With COP24 in Katowice looming large, attention of the experts in climate policy is increasingly turning towards Poland. The country is a relatively constructive participant of negotiations under the umbrella of the United Nations, and yet a fierce oponent of any ambitious goals and obligations within the European Union’s climate policy framework. Numerous surveys give evidence to a high level of support for green energy sources within population, and yet the perception of urgency of the climate crisis is actually quite small. Moreover, the attitudes of the public do not translate into public policy. Successive governments, irrespective of their ideology and party composition, overtly defend the „Polish coal” against the spectre of a green transition „imposed” from Brussels, while at the same time apparently accepting the persiting dependence of the country from coal imports from abroad, in particular from Russia. From a certain distance, Poland’s climate policy and politics look like a knot of riddles.

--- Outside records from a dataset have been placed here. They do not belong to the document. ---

{"compound": "Y3IrPd2Al3", "space_group": "P-62m", "system": "(10-10) surface, 6.0 Å film", "method": "HISS", "remark": "doubtful: it includes the strain energy of another functional's geometry", "surface energy σ [J m⁻²]": 1.3}
{"compound": "pyrite-type lead dioxide", "system": "Pb-site Nb, 1 in 16", "method": "DFT-r2SCAN", "unit-cell parameter a [Å]": 5.356, "⟨dNN⟩ (dopant site, 6-fold coordination) [Å]": 2.015, "change in average atomic volume [%]": -0.575}
{"compound": "Sc5SiSe4", "space_group": "I4/m", "method": "DFT-r2SCAN", "electronic density of states near the Fermi level (within about 0.2 eV) [states/eV per atom]": 0.485}
{"compound": "ordered PtS0.75Se1.25", "system": "neutral vacant Se site (site 3 of 5) in a sheet, 36-atom cell, from the pure elements", "method": "DFT-r2SCAN", "E_form [eV]": 2.1}
{"compound": "NbWCrMn", "space_group": "F-43m", "system": "neutral Mn vacancy, 32-atom cell", "method": "DFT-r2SCAN", "mean radial displacement of the defect's first coordination shell (positive outward) [Å]": -0.046, "maximum host-atom displacement [Å]": 0.110}
{"compound": "V5KS8", "space_group": "C2/m", "system": "neutral vacant vanadium site (site 1 of 3), 28-atom cell", "method": "DFT-r2SCAN", "electronic density of states near the Fermi level (within about 0.4 eV) [states/eV per atom]": 0.335, "DOS spin polarization near EF [%]": 95.91, "net magnetic moment of the simulation cell (spin only) [μ_B]": 15, "maximum spin magnetic moment on a single atom [μ_B]": 1.775}
{"compound": "Ga2Zn2SrBa2 (11-20)", "space_group": "R-3m", "system": "11.2 Å film", "method": "DFT-r2SCAN", "workfunction [eV]": 2.7}
{"compound": "ZrGeO4", "space_group": "I41/a", "system": "Ca substituting for Zr, 1 in 4", "method": "DFT (LDA)", "net magnetic moment of the simulation cell (spin only) [μ_B]": 2, "maximum spin magnetic moment on a single atom [μ_B]": 0.232}
{"compound": "Pt5Ru3 (1 1 0)", "space_group": "P4/mmm", "system": "9.6 Å film", "method": "DFT-r2SCAN", "theoretical E_gap [eV]": 0.0}
{"compound": "AlTa2ZrC4", "space_group": "P1", "method": "DFT (LDA)", "electronic density of states near the Fermi level (within about 0.4 eV) [states/eV per atom]": 0.196}
{"compound": "Nb10Ta5ScC8", "space_group": "Pm", "system": "close pair", "method": "HISS", "electronic density of states near the Fermi level (within about 0.4 eV) [states/eV per atom]": 0.260}
{"compound": "AgPdS4", "space_group": "P2/c", "system": "neutral vacant Pd site, 24-atom cell, from the pure elements", "method": "WC", "remark": "doubtful: it includes the strain energy of another functional's geometry", "E_form [eV]": 2.0}
{"compound": "V2CdCaO7", "space_group": "C2", "method": "DFT-r2SCAN", "bulk modulus K [GPa]": 86}
{"compound": "copper selenophosphate", "space_group": "I-42m", "system": "P-site Sn, 1 in 5", "method": "DFT-PBEsol", "substitution energy [eV]": -0.9}
{"compound": "fluorite-type neptunium dihydride (1 1 1)", "system": "8.9 Å film", "method": "DFT-PBEsol", "remark": "not the ground state", "electronic density of states near the Fermi level (within about 0.2 eV) [states/eV per atom]": 1.550, "DOS spin polarization near EF [%]": 81.56, "maximum spin magnetic moment on a single atom [μ_B]": 3.024}
{"compound": "WSTe", "space_group": "Imm2", "system": "ultrathin sheet, 2 layers", "method": "r2SCAN+D3(BJ)", "conduction band minimum below the vacuum level [eV]": 3.8}
{"compound": "Ti5Hf2C2N5", "space_group": "C2/m", "system": "neutral Hf vacancy, 42-atom cell, from the pure elements", "method": "optB88-vdW", "remark": "doubtful: it includes the strain energy of another functional's geometry", "E_form [eV]": 4.4}
{"compound": "CaMgF4", "space_group": "C2/c", "system": "(001) surface, 7.8 Å film", "method": "r2SCAN+D4", "surface energy σ [J m⁻²]": 0.8}
{"compound": "ScAlO3", "space_group": "P21/m", "system": "(010) surface, 9.7 Å film", "method": "MACE-MPA-0 (machine-learned potential)", "surface energy σ [J m⁻²]": 1.4}
{"compound": "Ba5Ga2Sb", "space_group": "Fmmm", "system": "Sr substituting for Ba (4-fold site), 1 in 20", "method": "DFT-r2SCAN", "electronic density of states near the Fermi level (within about 0.4 eV) [states/eV per atom]": 0.867}
{"compound": "Cr2WV", "space_group": "P4/mmm", "system": "W-site Nb, 1 in 8", "method": "PET-MAD-S 1.6 (machine-learned potential)", "substitution energy [eV]": 0.3}
{"compound": "Ir", "space_group": "P63/mmc", "system": "(0001) surface, 4.4 Å film", "method": "r2SCAN+SOC", "surface energy σ [J m⁻²]": 2.4}
{"compound": "AgAuSc (1 0 0)", "space_group": "P4/nmm", "system": "8.8 Å film", "method": "mTASK", "workfunction [eV]": 3.1}
{"compound": "Rb2InBiBr4Cl2", "space_group": "P1", "method": "DFT-HSE06", "mean nearest-neighbour (NN) separation for bromine [Å]": 2.873}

Is Poland’s foreign policy stance on international climate agreements simply inconsistent? Why do successive governments maintain a skeptical, and in some cases even hostile, approach towards green energy sources? How to explain the fact that green-minded activists and experts have not been able to translate widespread support for green energy sources within society into a genuine political pressure on the policy makers? Can the European Union be helpful in changing this situation? And, most importantly, is there any prospect of change in Poland’s climate policy and politics?
My aim in this paper is to shed light on theses questions. With no pretence of providing exhaustive answers, I will use data from public opinion polls, discourse analysis and my own fieldwork observations as a participant in Polish environmental movement to elucidate obstacles and conditions for a green transition in Poland. I contend that the key to a more transformative energy policy and politics in Poland is breaking with the legacy of the post-1989 neoliberal transition. After 1989, Poland’s mining regions have suffered two waves of mine closing, hailed by the environmentalists as painful, but necessary steps toward a better future. The transition was anything but just, it produced mass unemployment and mass emigration, and most importantly a legacy of entrenched distrust towards any transformative project.
Is there any chance of breaking the deadlock? Around the time of the COP19 in Warsaw (2013), a new approach began to foment within the environmental movement. The March for Climate and Social Justice was a portent of a consequential shift: away from neoliberal enivronmentalism and towards a focus on just transition and a more serious interest in regional development. Instead of vilifying coal and miners environmental experts and activists started to adopt a more respectful style of communication, acknowledging the positive legacy of coal and mining culture in the past while insisting on the necessity of change for the future. The „strict parent” framework, where „Brussels” or the „Free Market” shows us the proper course of action and will punish us if we decline to follow, is increasingly replaced with a „nurturing parent” narrative. This new, less divisive environmental discourse, is slowly changing the state of the game. It will not produce change on its own, but is a key step to make it possible.